__Work order__:
Answer these questions from the article on electricity disconnections in New South Wales, keeping each answer short.
1. How many households were disconnected in 2001?
2. Which company had the most complaints registered against its actions?
3. How much did Ms G's household owe in arrears when it was disconnected?

__Source text__:

*** Begin section ***

Australia: Thousands of households cut off electricity

Government-owned electricity companies in the Australian state of New South Wales have been cutting off power to growing numbers of people unable to pay their bills, according to statistics published by the state’s Energy and Water Ombudsman.

In her annual report, Ombudsman Clare Petre revealed that 31,000 households were disconnected in 2001, up from 24,000 in 1999 and 27,000 in 2000. Petre expressed concern that many of those cut off were low-income families with children. “Disconnection, particularly for long periods, can mean severe hardship as well as safety issues for those still affected,” she stated.

The 30 percent increase in disconnections over just three years points to the rising levels of financial distress among working class families in Australia. It also highlights the social cost of the deregulation and partial privatisation of the electricity industry since the early 1990s.

In some cases, for purely cost-cutting reasons, utility companies simply estimated accounts instead of reading the meters and then issued “catch-up” bills of thousands of dollars. One woman whose electricity was cutoff, for example, was not warned that she had a $2,283 annual bill.

Overall, the hardest hit areas were the working class regions of western Sydney and Wollongong on the NSW south coast. Integral Energy, the company that covers these regions, had the most complaints registered against its actions. A company spokesman stated that Integral had “taken a stand” on customer debt.

The representative defended the disconnections, claiming that Integral had simply cut off recalcitrant debtors. “We have been acting on customers who refuse to pay, rather than can’t pay. Disconnection is a last resort after repeat reminders.”

But the case studies published by Petre tell a different story. One concerned Mr L, who was unemployed and suffering a serious illness. Unable to pay his $1,200 bill, he was forced to live for 12 months without electricity. Once his health improved, he asked the company to reconnect his power, offering to pay off his debt in installments. The company refused, demanding $640 up front and $40 per fortnight. Incapable of paying such a lump sum, Mr L contacted the Ombudsman’s office, which asked a charity for $360 in vouchers to help him meet the company’s demand.

In another case, Ms G and her large family were disconnected without notice for $400 in arrears. Ms G had expected the company to give her 24 hours notice of its final intention to cut off her power. When she contacted the company, it insisted that it had delivered a 24-hour card to her home. Ms G was forced to seek help from community organisations. Only after the Ombudsman intervened did the company restore Ms G’s electricity, admitting that it had not attempted to make personal contact with her, as required by government regulations.

*** End section ***

__Source data__:

*** Begin section ***

LaY₃Ge₂Mo₂O₁₆ (space group C2) (+3% biaxial strain in the (010) plane) was studied in SOGGA11-X, where its computed band-gap energy equals 5.78 eV.

NiAgF4 (space group Cmmm) was studied in HSE, where its maximum local spin moment equals 1.780 μ_B.

VCrPt6 (space group P4/mmm) (+1.5% biaxial strain in the (001) plane) was studied in GGA-PBEsol, where its computed band-gap energy equals 0.00 eV.

Pb₃Mg₃S₂Se₄ (space group P3̄m1) was studied in GGA-PBEsol, where its orientationally averaged effective hole mass (harmonic average) equals 0.203 m₀.

Within r²SCAN, intermetallic CoPt₆Ni (space group P4/mmm) is found to have a magnetization M of 0.61 μ_B/atom.

intermetallic LaPt (space group P6₃/mmc) was studied in GGA-PBEsol, where its cell volume per atom equals 25.7 Å³ per atom.

Within r²SCAN, Ca₂La₂CuAgO₈ (space group Amm2) (on the lattice of Ba2La2CuAgO8) is found to have an average nearest-neighbor distance of 2.169 Å and an average distance from the Ca site to the atoms in its nearest-neighbour shell of 2.720 Å.

Within HSE, Cs₄SrCaMg₂Bi₄ (space group Ama2) (remark: doubtful: it includes the strain energy of another functional's geometry) is found to have a relative energy E_rel (reference: I4̄2m ordering) of 1.012 meV/atom.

*** End section ***

__Written answer__:
1. 31,000
2. Integral Energy
3. $400